TASK OBJECTIVE: According to the article on Conoco and Exxon Mobil, what was the amount of Conoco's announced 2016 capital budget?

READING PASSAGE:
^^^^^^^^^^^^^^^^
Chairman and CEO Ryan Lance said recently that Conoco expects oil prices to start to move higher late next year, but the company is significantly reducing capital and operating costs, while maintaining its commitment to safety and asset integrity. He also said Conoco retains the flexibility to adjust capital spending in response to market factors. The 2016 capital budget was announced recently at $7.7 billion. Merrill Lynch feels that, with the capex below $8 billion, and additional asset sales, the dividend should remain safe.

Conoco investors receive a very strong 6.44% dividend. The Merrill Lynch price target is a whopping $77. The consensus price target is much lower at $60.95. Conoco closed Friday at $45.93.
Exxon Mobil

This is one of Merrill Lynch’s top picks for 2016. Exxon Mobil Corp. (NYSE: XOM) is another energy sector play that the Merrill Lynch analysts are very positive on long term, as the overall corporate strength of the massive integrated giant plays a significant part in its usually solid earnings reporting pattern.

The company’s global downstream chemical segment plays a huge part for Exxon. It may be a part that others on Wall Street don’t fully appreciate as the segment contributes an estimated 16% of overall total revenue. Some very solid reasons for adding the stock to a long-term growth portfolio are the fact that the company consistently demonstrates disciplined investing, operational excellence and technological innovation.
^^^^^^^^^^^^^^^^
PROVIDED RECORDS:
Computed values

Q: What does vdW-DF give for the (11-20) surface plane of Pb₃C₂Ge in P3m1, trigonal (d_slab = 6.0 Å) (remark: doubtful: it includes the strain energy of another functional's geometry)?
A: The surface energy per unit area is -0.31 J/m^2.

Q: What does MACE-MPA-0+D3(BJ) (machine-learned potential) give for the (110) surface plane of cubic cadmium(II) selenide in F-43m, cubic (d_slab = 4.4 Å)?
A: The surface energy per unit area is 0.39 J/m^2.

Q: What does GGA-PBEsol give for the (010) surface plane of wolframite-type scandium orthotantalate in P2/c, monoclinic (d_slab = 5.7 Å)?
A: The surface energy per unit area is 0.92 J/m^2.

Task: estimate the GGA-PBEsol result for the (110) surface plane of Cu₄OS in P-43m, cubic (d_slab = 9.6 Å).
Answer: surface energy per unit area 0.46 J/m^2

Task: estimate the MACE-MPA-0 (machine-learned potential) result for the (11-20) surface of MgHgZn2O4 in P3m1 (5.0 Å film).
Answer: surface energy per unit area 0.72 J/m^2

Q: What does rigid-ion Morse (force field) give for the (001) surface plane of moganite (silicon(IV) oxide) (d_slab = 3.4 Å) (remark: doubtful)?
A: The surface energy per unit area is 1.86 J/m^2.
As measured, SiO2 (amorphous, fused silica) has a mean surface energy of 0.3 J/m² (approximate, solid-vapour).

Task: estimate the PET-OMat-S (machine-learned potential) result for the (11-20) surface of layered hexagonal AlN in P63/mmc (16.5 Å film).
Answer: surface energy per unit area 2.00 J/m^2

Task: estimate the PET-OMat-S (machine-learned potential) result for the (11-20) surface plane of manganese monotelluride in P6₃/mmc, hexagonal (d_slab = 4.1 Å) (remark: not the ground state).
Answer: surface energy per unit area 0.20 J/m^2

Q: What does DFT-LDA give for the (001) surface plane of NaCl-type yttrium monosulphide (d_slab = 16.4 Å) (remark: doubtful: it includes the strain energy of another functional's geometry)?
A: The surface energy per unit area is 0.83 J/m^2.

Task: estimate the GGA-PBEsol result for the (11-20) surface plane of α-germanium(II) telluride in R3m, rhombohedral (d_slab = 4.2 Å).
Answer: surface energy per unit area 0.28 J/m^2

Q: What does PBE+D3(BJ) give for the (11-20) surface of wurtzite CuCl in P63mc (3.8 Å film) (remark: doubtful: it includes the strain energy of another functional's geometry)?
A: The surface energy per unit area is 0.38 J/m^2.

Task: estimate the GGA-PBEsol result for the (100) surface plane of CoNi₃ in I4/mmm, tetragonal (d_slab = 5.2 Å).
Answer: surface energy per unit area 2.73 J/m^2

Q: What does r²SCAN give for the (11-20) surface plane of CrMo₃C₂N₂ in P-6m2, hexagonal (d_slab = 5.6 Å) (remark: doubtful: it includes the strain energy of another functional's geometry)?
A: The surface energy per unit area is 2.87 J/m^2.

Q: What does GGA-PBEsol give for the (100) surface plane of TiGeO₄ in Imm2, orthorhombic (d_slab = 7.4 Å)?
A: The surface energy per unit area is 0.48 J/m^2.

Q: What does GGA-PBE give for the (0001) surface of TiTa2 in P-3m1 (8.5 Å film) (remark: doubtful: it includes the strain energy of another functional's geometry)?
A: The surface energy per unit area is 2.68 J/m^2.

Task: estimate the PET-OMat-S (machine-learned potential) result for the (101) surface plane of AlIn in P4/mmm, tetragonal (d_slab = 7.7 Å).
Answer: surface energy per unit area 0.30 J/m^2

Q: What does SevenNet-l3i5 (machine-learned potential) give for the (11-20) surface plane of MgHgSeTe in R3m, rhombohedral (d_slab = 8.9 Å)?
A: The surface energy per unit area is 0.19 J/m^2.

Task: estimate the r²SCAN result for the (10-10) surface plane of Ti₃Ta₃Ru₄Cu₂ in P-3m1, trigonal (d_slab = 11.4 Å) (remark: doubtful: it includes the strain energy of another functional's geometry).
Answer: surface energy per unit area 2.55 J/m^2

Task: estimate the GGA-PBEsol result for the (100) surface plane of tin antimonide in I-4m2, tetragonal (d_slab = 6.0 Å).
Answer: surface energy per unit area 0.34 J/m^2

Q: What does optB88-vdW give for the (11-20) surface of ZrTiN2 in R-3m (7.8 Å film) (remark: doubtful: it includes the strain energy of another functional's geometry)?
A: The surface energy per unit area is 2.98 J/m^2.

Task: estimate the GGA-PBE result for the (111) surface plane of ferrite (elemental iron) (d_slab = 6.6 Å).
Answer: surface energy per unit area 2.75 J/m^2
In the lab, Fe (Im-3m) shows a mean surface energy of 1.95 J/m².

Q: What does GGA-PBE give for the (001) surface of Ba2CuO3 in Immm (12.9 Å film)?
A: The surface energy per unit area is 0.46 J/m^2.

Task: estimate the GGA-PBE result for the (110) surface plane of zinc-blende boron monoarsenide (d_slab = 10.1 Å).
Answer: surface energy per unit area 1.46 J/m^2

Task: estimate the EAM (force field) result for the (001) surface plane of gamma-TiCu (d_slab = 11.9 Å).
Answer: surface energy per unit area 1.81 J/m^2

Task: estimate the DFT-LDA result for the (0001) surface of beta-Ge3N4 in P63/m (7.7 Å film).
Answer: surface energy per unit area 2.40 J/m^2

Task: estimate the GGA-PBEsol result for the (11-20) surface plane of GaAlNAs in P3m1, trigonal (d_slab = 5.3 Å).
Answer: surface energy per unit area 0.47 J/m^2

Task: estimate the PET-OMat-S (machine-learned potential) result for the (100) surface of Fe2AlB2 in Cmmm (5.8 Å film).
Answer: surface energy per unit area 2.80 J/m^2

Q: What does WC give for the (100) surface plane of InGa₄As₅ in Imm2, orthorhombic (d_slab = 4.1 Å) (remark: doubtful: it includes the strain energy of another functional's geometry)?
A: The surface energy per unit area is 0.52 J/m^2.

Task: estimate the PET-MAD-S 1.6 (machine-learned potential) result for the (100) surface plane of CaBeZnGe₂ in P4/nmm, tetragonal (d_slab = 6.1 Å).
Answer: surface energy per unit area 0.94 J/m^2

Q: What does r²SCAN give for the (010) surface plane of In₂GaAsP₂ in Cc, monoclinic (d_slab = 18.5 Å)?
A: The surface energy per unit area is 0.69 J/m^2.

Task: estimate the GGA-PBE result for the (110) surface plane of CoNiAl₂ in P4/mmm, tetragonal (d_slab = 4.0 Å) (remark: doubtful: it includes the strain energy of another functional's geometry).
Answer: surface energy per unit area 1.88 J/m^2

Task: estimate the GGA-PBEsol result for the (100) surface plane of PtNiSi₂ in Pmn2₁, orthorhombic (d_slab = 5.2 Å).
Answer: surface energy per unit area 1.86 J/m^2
^^^^^^^^^^^^^^^^
ANSWER TO THIS TASK: $7.7 billion